The Directed Minimum Latency Problem

Abstract

We study the directed minimum latency problem: given an n-vertex asymmetric metric (V,d) with a root vertex r ∈ V, find a spanning path originating at r that minimizes the sum of latencies at all vertices (the latency of any vertex v ∈ V is the distance from r to v along the path). This problem has been well-studied on symmetric metrics, and the best known approximation guarantee is 3.59 [3]. For any \(\frac{1}{\log n}<\epsilon<1\), we give an n ^O(1/ε) time algorithm for directed latency that achieves an approximation ratio of \(O(\rho\cdot \frac{n^\epsilon}{\epsilon^3})\), where ρ is the integrality gap of an LP relaxation for the asymmetric traveling salesman path problem [13,5]. We prove an upper bound \(\rho=O(\sqrt{n})\), which implies (for any fixed ε> 0) a polynomial time O(n ^1/2 + ε)-approximation algorithm for directed latency.
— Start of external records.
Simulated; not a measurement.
{"formula": "NaGaTeS", "space_group": "I2_12_12_1", "property": "spin–orbit splittings at the band edges", "method": {"name": "r²SCAN with spin–orbit coupling", "program": "dft", "known_error": "In our tests on 11 semiconductors with no atom heavier than tellurium, r²SCAN's split-off energies were typically 5% under the measured ones (in Carrier and Wei, arXiv:cond-mat/0403409), while its gaps are usually too narrow, and its spin splittings have had only one test against measurement (Sakano et al., arXiv:1205.3005)."}, "notes": ["The bands, and so the gap, were made self-consistent with spin–orbit coupling, with no atom moved.", "Coordinates of k are in the reciprocal axes of the conventional cell.", "The remaining notes are on the crystal's structure and ground state.", "The gap in r²SCAN+rVV10 is typically 20 to 30% too narrow, by our tests."], "caution": "Some of these results are doubtful; see the notes after them.", "values": {"r²SCAN_gap_without_the_coupling_eV": 2.64, "r²SCAN_gap_with_the_coupling_eV": 2.55, "valence_top_at": "near k = (0, 0.03, 0)", "conduction_bottom_at": "Γ", "valence_spin_splitting_meV": 12, "valence_spin_splitting_coefficient_α_eV_Å": 0.24, "conduction_spin_splitting_meV": 0, "conduction_spin_splitting_coefficient_α_eV_Å": "under 0.05"}, "structure": {"cell": {"a": 6.459, "b": 6.862, "c": 9.633}, "sites": [["Na", "4c", 0, 0.25, 0.054], ["Ga", "4c", 0, 0.25, 0.6133], ["Te", "4a", 0.7234, 0, 0.25], ["S", "4b", 0.25, 0.9265, 0]], "relaxed_in": "r²SCAN+rVV10", "starting_structure": "a calculated one from the Open Quantum Materials Database"}, "ground_state": {"method": "r²SCAN+rVV10", "program": "dft", "energy_above_hull_meV_per_atom": 28, "magnetic_order": "none"}, "notes_on_the_results": {"notes": ["Without the coupling, the valence edge at Γ has three levels within 475 meV. With it, the second pair of levels there lies 319 meV lower than the first, and the third 772 meV lower. The closest fit to one threefold level has a split-off energy of 522 meV. That doesn't count as a value, since levels so far apart may be unrelated, and fit by chance.", "Without the coupling, the conduction edge isn't a threefold level that lies clear of the other bands, so it gets no split-off energy.", "Spins at the valence edge: the band's two branches lie 12 meV apart. The edge lies 0.025 Å⁻¹ from Γ, where time reversal makes them meet, and 3.2 meV higher than the band there. Near Γ they part by 2αk, with a linear coefficient α of 0.24 eV Å along [0 1 0], 0.10 along [1 0 0], and next to nothing at right angles to both. The spins turn the opposite way to k as k goes round the point, in Dresselhaus's pattern. Their component along any one axis makes up at most 86% of their squared length, with each direction of k weighted by its splitting squared. Rashba's pattern makes up 0% of the spins' squared length, with the same weights.", "Spins at the conduction edge: the band's two branches lie within 1 meV of each other. Near Γ they have no splitting that is linear in k, or one with a coefficient under 0.05 eV Å. The fit gives about 0.019, which is too small to be resolved here."]}, "run_times": {"this_property": ["r²SCAN single point, 2 runs (8 atoms): 10 s (48 k-points) and 18 s (192 k-points) on 4 vCPUs (Intel Xeon).", "r²SCAN single point with band energies, 2 runs (8 atoms, 48 k-points): 8 s (bands at 4 k-points) and 21 s (bands at 70 k-points) on 4 vCPUs (Intel Xeon).", "r²SCAN+SOC single point with band energies (8 atoms, 48 k-points, with a search for the band edges over many further k-points): 43 s on 16 vCPUs (Intel Xeon).", "Together these used 15 vCPU-minutes."]}}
the film's bonds M–X, to give M–Y and X–H. Here M is Si, X is O, and Y is the molecule's Br. Energies over the free gas include the strain of making room in a cell of fixed volume, which a surface would spare, and which can outweigh the bonds' own energies in a dense film or for a large molecule. The molecule reacts alone, inside the film. A second molecule, a surface, a charge or a radical can lower the barrier greatly. Other reactions, as where H goes to an atom that isn't bonded to M, weren't searched, and may be easier or end lower. These products too may lie lower once they have moved further apart. The top is the path's highest saddle, and the barrier counts from the lowest minimum found before it, which is usually the intact molecule near the bond or bound to M. Its way through the film to that minimum isn't included, and may be the slower step. The potential also proposed other forms of the molecule and of the products near the path's two ends, and the ways between those and the path weren't followed. The energy of reaction is that of the products' lowest form found. Where the film relaxed lower once the gas was taken away, energies count from that. Rates are for one bond, by harmonic transition-state theory, with no tunnelling or back reaction. Only the molecule, M, X and X's own H vibrate, none more softly than 60 cm⁻¹. A prefactor goes with the barrier as given, and so holds the zero-point term. The rate at 1 bar is the rate once there times the chance that a molecule is there, in equilibrium with an ideal gas, and free energies have each gas at 1 bar. The film needn't last at these temperatures.", "search": "The cells have 133 such bonds. The potential searched 24 at random, and 24 more whose tops or products were their cell's lowest in a quicker look at the rest. At the random ones it found products that didn't last at 10, a saddle at 9, the molecule splitting at another bond first at 3 and no path at 2. Those counts aren't DFT's.", "summary_eV": {"the lowest top over the free gas": {"r²SCAN+rVV10": 0.47, "r²SCAN": 0.91, "rev-vdW-DF2": 0.56, "PBE0-D3(BJ)": 0.36, "note": "M and X stay bonded."}, "the barrier at the bond with the lowest top": {"r²SCAN+rVV10": 0.23, "r²SCAN": 0.23, "rev-vdW-DF2": 0.26, "PBE0-D3(BJ)": 0.23, "note": "M and X stay bonded."}, "the lowest energy of reaction": {"r²SCAN+rVV10": -0.16, "r²SCAN": 0.27, "rev-vdW-DF2": -0.09, "PBE0-D3(BJ)": -0.35, "note": "M and X stay bonded."}, "a typical top over the free gas": {"r²SCAN+rVV10": 3.55, "r²SCAN": 3.99, "rev-vdW-DF2": 3.41, "PBE0-D3(BJ)": 3.26, "note": "It's over 3 bonds. The potential found a path of this reaction's own at only 9 of 24 random bonds. M and X stay bonded at 1 of them."}, "a typical barrier": {"r²SCAN+rVV10": 1.41, "r²SCAN": 1.42, "rev-vdW-DF2": 1.3, "PBE0-D3(BJ)": 1.39, "note": "It's over 3 bonds. The potential found a path of this reaction's own at only 9 of 24 random bonds. M and X stay bonded at 1 of them."}, "a typical energy of reaction": {"r²SCAN+rVV10": 1.97, "r²SCAN": 2.41, "rev-vdW-DF2": 1.87, "PBE0-D3(BJ)": 1.69, "note": "It's over 3 bonds. The potential found a path of this reaction's own at only 9 of 24 random bonds. M and X stay bonded at 1 of them."}}, "methods_agree_on": {"the sign of the lowest energy of reaction": false, "the sign of a typical energy of reaction": true, "the order of the bonds' tops": true, "the order of their energies of reaction": true}, "bonds": [{"cell": 1, 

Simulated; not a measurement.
{"formula": "Ba8Au2In3", "space_group": "Cmmm", "property": "orbital make-up of the electronic states", "method": {"name": "r²SCAN, with Löwdin's projections of the states", "program": "our DFT code", "known_error": "In our tests on 61 crystals, our DFT code and VASP agreed within 0.05 eV on a centre and 1 point on a share nine times in ten, but another choice of orbitals often changes a share by 10 to 60% of itself, and typically moves a centre by 0.1 eV, or by 0.3 for an early metal's d and 0.7 for a metal's p."}, "notes": ["Our DFT code projects the states on free atoms' orbitals, made orthogonal by Löwdin's method, and our own script averages over energy, so counts and shares are approximate.", "A shell's centre is the mean energy of the middle 80% of its filled states, over all its element's atoms, and its marks are the means around their 10% and 90% points. Its count includes its share of the bonds, so a formally empty shell has one too.", "Energies are from the Fermi level, and states are counted down to −12 eV, or −17 for Ba 5p, In 5s and In 5p. A shell may have gaps between its marks, so its centre is a mean and needn't be a level. Weight in a distant band can pull a mark far out, and the centre too.", "Densities of states are of both spins, and are converged to about 5%, except beside narrow peaks and in dips. Those at the Fermi level are averaged over about 0.1 eV, so beside a steep edge they take in its tail.", "The rest of the states lies in shells that aren't named, such as most elements' outer s, or in no orbital, as between the atoms. Most metals' empty p shells aren't projected on, so their neighbours' counts and shares take in part of that weight.", "The empty d shell of Ba is projected on for the shares, and not for the counts.", "The d shell of Ba is wide enough to take in part of the neighbours' states, so its weight at the Fermi level can be too high.", "These states are calculated without spin–orbit coupling, which would split Au 5d, Ba 5p and In 5p."], "caution": "The crystal's structure or ground state is in some doubt; see the notes after the results.", "structure": {"cell": {"a": 9.964, "b": 17.747, "c": 6.12}, "sites": [["Ba", "4i", 0, 0.1865, 0], ["Ba", "4i", 0, 0.3961, 0], ["Ba", "8q", 0.2251, 0.122, 0.5], ["Au", "4j", 0, 0.2689, 0.5], ["In", "2c", 0.5, 0, 0.5], ["In", "4g", 0.1533, 0, 0]], "relaxed_in": "r²SCAN", "starting_structure": "a calculated one from the Alexandria database"}, "values": {"filled_shells": {"Ba 5p": {"electrons_per_atom": 6.0, "centre_eV": -14.45, "lower_mark_eV": -14.9, "upper_mark_eV": -14.1}, "Au 5d": {"electrons_per_atom": 9.8, "centre_eV": -4.58, "lower_mark_eV": -4.7, "upper_mark_eV": -4.5}, "In 5s": {"electrons_per_atom": 1.6, "centre_eV": -4.96, "lower_mark_eV": -5.9, "upper_mark_eV": -3.3}, "In 5p": {"electrons_per_atom": 3.0, "centre_eV": -0.94, "lower_mark_eV": -4.3, "upper_mark_eV": -0.2}}, "states_at_the_fermi_level_per_eV_per_atom": 0.95, "mean_states_per_eV_per_atom_in_ranges_from_the_fermi_level": {"−1.5 to 0 eV": 0.81, "−0.3 to 0 eV": 0.94, "0 to 0.3 eV": 0.87, "0 to 1.5 eV": 1.07}, "shares_at_the_fermi_level_percent": {"Ba 5d": 60, "In 5p": 23, "Au 5d": 1, "In 5s": 1, "the rest": 16}, "states_at_the_fermi_level_per_eV_per_atom_of_its_element": {"Ba 5d": 0.92, "Au 5d": 0.054, "In 5s": 0.035, "In 5p": 0.93}}, "ground_state": {"method": "r²SCAN", "program": "our DFT code", "energy_above_hull_meV_per_atom": 90, "magnetic_order": "none"}, "notes_on_the_results": {"notes": ["Within 1.5 eV of the Fermi level the density of states, per eV and atom and averaged over about 0.1 eV, is highest (1.70) at +1.40 eV. Within 1.5 eV of the Fermi level it is lowest (0.52) at −0.95 eV.", "The remaining notes are on the crystal's structure and ground state.", "Started from a learned potential's guess instead, DFT relaxes the crystal into another form, with space group Cmmm and 43.11 Å³ per atom, which is 20 meV per atom lower, and which the energy above the hull doesn't count."]}, "run_times": {"this_property": ["Our DFT code, r²SCAN single point with density of states, 2 runs (13 atoms, 96 k-points, 704-point k-mesh for the density of states): 1.7 min each on 16 vCPUs (Intel Xeon).", "Of these, the runs added for the analysis of the shells (methods run: r²SCAN) used 27 vCPU-minutes.", "Of these, the runs added for the analysis of the Fermi level (methods run: r²SCAN) used 27 vCPU-minutes.", "A calculation may also rest on runs that weren't added for it."]}}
29.25]], "relaxed_positions_A": [[-4.58, 4.57, 7.46], [-2.29, 6.86, 7.25], [-2.29, 6.86, 9.49], [-4.58, 6.85, 9.54], [-2.29, 4.57, 9.54], [-4.58, 4.57, 11.83], [-2.29, 6.86, 11.78], [-2.29, 6.86, 14.07], [-4.57, 6.86, 14.07], [-2.29, 4.57, 14.07], [-4.57, 4.57, 16.35], [-2.29, 6.86, 16.35], [-2.29, 6.86, 18.64], [-4.57, 6.86, 18.64], [-2.29, 4.57, 18.64], [-4.57, 4.57, 20.93], [-2.29, 6.86, 20.93], [-2.29, 6.86, 23.21], [-4.57, 6.86, 23.21], [-2.29, 4.57, 23.21], [-4.69, 4.59, 25.45], [-2.39, 6.93, 25.59], [-2.72, 6.65, 27.74], [-4.81, 7.91, 27.76], [-2.57, 4.34, 27.37], [-4.58, 9.14, 7.46], [-2.29, 11.43, 7.25], [-2.29, 11.43, 9.49], [-4.58, 11.42, 9.54], [-2.29, 9.15, 9.54], [-4.58, 9.14, 11.83], [-2.29, 11.43, 11.78], [-2.29, 11.43, 14.07], [-4.57, 11.43, 14.07], [-2.29, 9.15, 14.07], [-4.57, 9.15, 16.35], [-2.29, 11.43, 16.35], [-2.29, 11.43, 18.64], [-4.57, 11.43, 18.64], [-2.29, 9.15, 18.64], [-4.57, 9.15, 20.93], [-2.29, 11.43, 20.93], [-2.29, 11.43, 23.21], [-4.57, 11.43, 23.21], [-2.29, 9.15, 23.21], [-4.56, 9.28, 25.3], [-2.23, 11.4, 25.66], [-1.79, 11.28, 27.88], [-4.05, 10.93, 27.83], [-2.11, 8.83, 28.66], [4.57, 9.14, 7.46], [-6.87, 6.86, 7.25], [-6.86, 6.86, 9.49], [-0.0, 2.27, 9.54], [-6.87, 4.57, 9.54], [4.57, 9.14, 11.83], [-6.86, 6.86, 11.78], [-6.86, 6.86, 14.07], [0.0, 2.29, 14.07], [-6.86, 4.57, 14.07], [0.0, 0.0, 16.35], [-6.86, 6.86, 16.35], [-6.86, 6.86, 18.64], [0.0, 2.29, 18.64], [-6.86, 4.57, 18.64], [0.0, 0.0, 20.93], [-6.86, 6.86, 20.93], [-6.86, 6.86, 23.21], [0.0, 2.29, 23.21], [-6.86, 4.57, 23.21], [-8.87, 4.59, 25.55], [-6.9, 6.96, 25.55], [-7.13, 7.42, 27.73], [-0.3, 2.41, 27.74], [-6.68, 5.01, 27.83], [-0.01, 4.57, 7.46], [2.28, 6.86, 7.25], [2.28, 6.86, 9.49], [-0.0, 6.85, 9.54], [2.28, 4.57, 9.54], [-0.0, 4.57, 11.83], [2.28, 6.86, 11.78], [2.29, 6.86, 14.07], [0.0, 6.86, 14.07], [2.29, 4.57, 14.07], [0.0, 4.57, 16.35], [2.29, 6.86, 16.35], [2.29, 6.86, 18.64], [0.0, 6.86, 18.64], [2.29, 4.57, 18.64], [0.0, 4.57, 20.93], [2.29, 6.86, 20.93], [2.29, 6.86, 23.21], [0.0, 6.86, 23.21], [2.29, 4.57, 23.21], [-0.29, 4.49, 25.49], [2.55, 7.33, 25.42], [2.59, 6.95, 27.79], [-0.57, 5.84, 28.66], [2.15, 5.13, 26.89], [-0.01, 9.14, 7.46], [-2.29, 2.29, 7.25], [-2.29, 2.29, 9.49], [-0.0, 11.42, 9.54], [2.28, 9.15, 9.54], [-0.0, 9.14, 11.83], [-2.29, 2.28, 11.78], [-2.29, 2.29, 14.07], [0.0, 11.43, 14.07], [2.29, 9.15, 14.07], [0.0, 9.15, 16.35], [-2.29, 2.29, 16.35], [-2.29, 2.29, 18.64], [0.0, 11.43, 18.64], [2.29, 9.15, 18.64], [0.0, 9.15, 20.93], [-2.29, 2.29, 20.93], [-2.29, 2.29, 23.21], [0.0, 11.43, 23.21], [2.29, 9.15, 23.21], [-0.05, 9.07, 25.08], [-2.01, 1.83, 25.41], [2.02, 10.27, 27.66], [-4.21, 2.12, 26.83], [0.5, 8.26, 27.61], [3.64, 8.69, 50.33], [0.23, 7.57, 49.86], [3.65, 8.71, 47.86], [1.36, 9.85, 47.82], [2.51, 6.42, 47.81], [0.22, 7.56, 45.66], [3.65, 8.7, 45.29], [0.22, 7.56, 42.61], [3.65, 8.71, 42.24], [0.22, 7.56, 40.09], [2.5, 6.42, 40.09], [1.36, 9.85, 40.09], [-3.21, 6.42, 37.93], [0.22, 7.56, 37.57], [3.65, 8.7, 34.88], [0.22, 7.56, 34.52], [-3.19, 6.39, 32.44], [-0.87, 5.32, 32.33], [-2.12, 8.75, 32.32], [-0.05, 7.89, 29.98], [-3.57, 6.2, 30.0], [1.35, 4.12, 50.33], [-2.06, 3.0, 49.86], [1.36, 4.14, 47.86], [-0.92, 5.28, 47.82], [0.22, 1.85, 47.81], [-2.07, 2.99, 45.66], [1.36, 4.13, 45.29], [-2.07, 2.99, 42.61], [1.36, 4.13, 42.24], [-2.07, 2.99, 40.09], [0.22, 1.85, 40.09], [-0.93, 5.28, 40.09], [-0.93, 10.99, 37.93], [-2.07, 2.99, 37.57], [1.36, 4.13, 34.88], [-2.07, 2.99, 34.52], [-0.94, 11.03, 32.4], [1.34, 9.83, 32.39], [-4.37, 4.14, 32.59], [-1.55, 3.7, 29.57], [-0.47, 11.38, 29.88], [-0.93, 10.98, 50.33], [-4.35, 9.85, 49.86], [-0.92, 10.99, 47.86], [-3.21, 12.14, 47.82], [-2.07, 8.7, 47.81], [-4.36, 9.85, 45.66], [-0.93, 10.99, 45.29], [-4.36, 9.85, 42.61], [-0.93, 10.99, 42.24], [-4.36, 9.85, 40.09], [-2.07, 8.7, 40.09], [-3.22, 12.14, 40.09], [1.36, 4.13, 37.93], [-4.36, 9.85, 37.57], [-0.93, 10.99, 34.88], [-4.36, 9.85, 34.52], [1.42, 4.13, 32.38], [-5.49, 7.54, 32.57], [2.53, 6.45, 32.26], [-4.31, 9.39, 29.85], [1.71, 3.99, 29.9], [-3.22, 6.41, 50.33], [-6.63, 5.28, 49.86], [-3.21, 6.42, 47.86], [-5.5, 7.56, 47.82], [-4.35, 4.13, 47.81], [-6.64, 5.27, 45.66], [-3.21, 6.42, 45.29], [-6.64, 5.28, 42.61], [-3.21, 6.42, 42.24], [-6.64, 5.28, 40.09], [-4.36, 4.13, 40.09], [-5.5, 7.56, 40.09], [3.64, 8.7, 37.93], [-6.64, 5.27, 37.57], [-3.21, 6.42, 34.88], [-6.64, 5.28, 34.52], [3.58, 8.72, 32.5], [-3.28, 12.13, 32.2], [0.17, 1.81, 32.25], [-6.53, 5.18, 30.26], [3.22, 8.8, 29.14]], "largest_force_eV_per_A": 0.073}, "notes_on_the_results": {"warnings": ["In the slab of Ba₂HfS₄, the elements' potentials have shifted from the bulk's by amounts that differ by 0.42 eV, and their mean places its edges.", "The joined cell has rearranged, moving an atom of F in CsHgF₃ by 2.0 Å, and another search could end elsewhere.", "The crystals have begun to react or mix, and the values include that. These atoms have lost at least half of their shortest bonds to their own crystal, and are bonded to the other: 2 F of CsHgF₃ (from Hg to Ba) and 1 S of Ba₂HfS₄ (from Hf to Hg)."]}, "run_times": ["structure search with the learned potential PET-MAD and D3 (209 atoms): 894 s on 16 vCPUs (AMD EPYC).", "r²SCAN+rVV10 potentials and edges of a bulk crystal in our DFT code, 2 runs (5 to 7 atoms): 5 to 10 s each on 16 vCPUs (AMD EPYC).", "HSE06 band edges of a bulk crystal in our DFT code, 2 runs (5 to 7 atoms): 5 to 9 s each on 16 vCPUs (AMD EPYC).", "r²SCAN+rVV10 relaxation of a slab in our DFT code, 5 runs (84 to 209 atoms): 98 to 1,485 s each on 16 vCPUs (AMD EPYC, Intel Xeon).", "r²SCAN+rVV10 single point of a slab in our DFT code, 5 runs (84 to 209 atoms): 38 to 395 s each on 16 vCPUs (AMD EPYC)."]}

In the special case of metrics induced by shortest-paths in an unweighted directed graph, we give an O(log² n) approximation algorithm. As a consequence, we also obtain an O(log² n) approximation algorithm for minimizing the weighted completion time in no-wait permutation flowshop scheduling. We note that even in unweighted directed graphs, the directed latency problem is at least as hard to approximate as the well-studied asymmetric traveling salesman problem, for which the best known approximation guarantee is O(logn).

Supported by NSF grant CCF-0728841.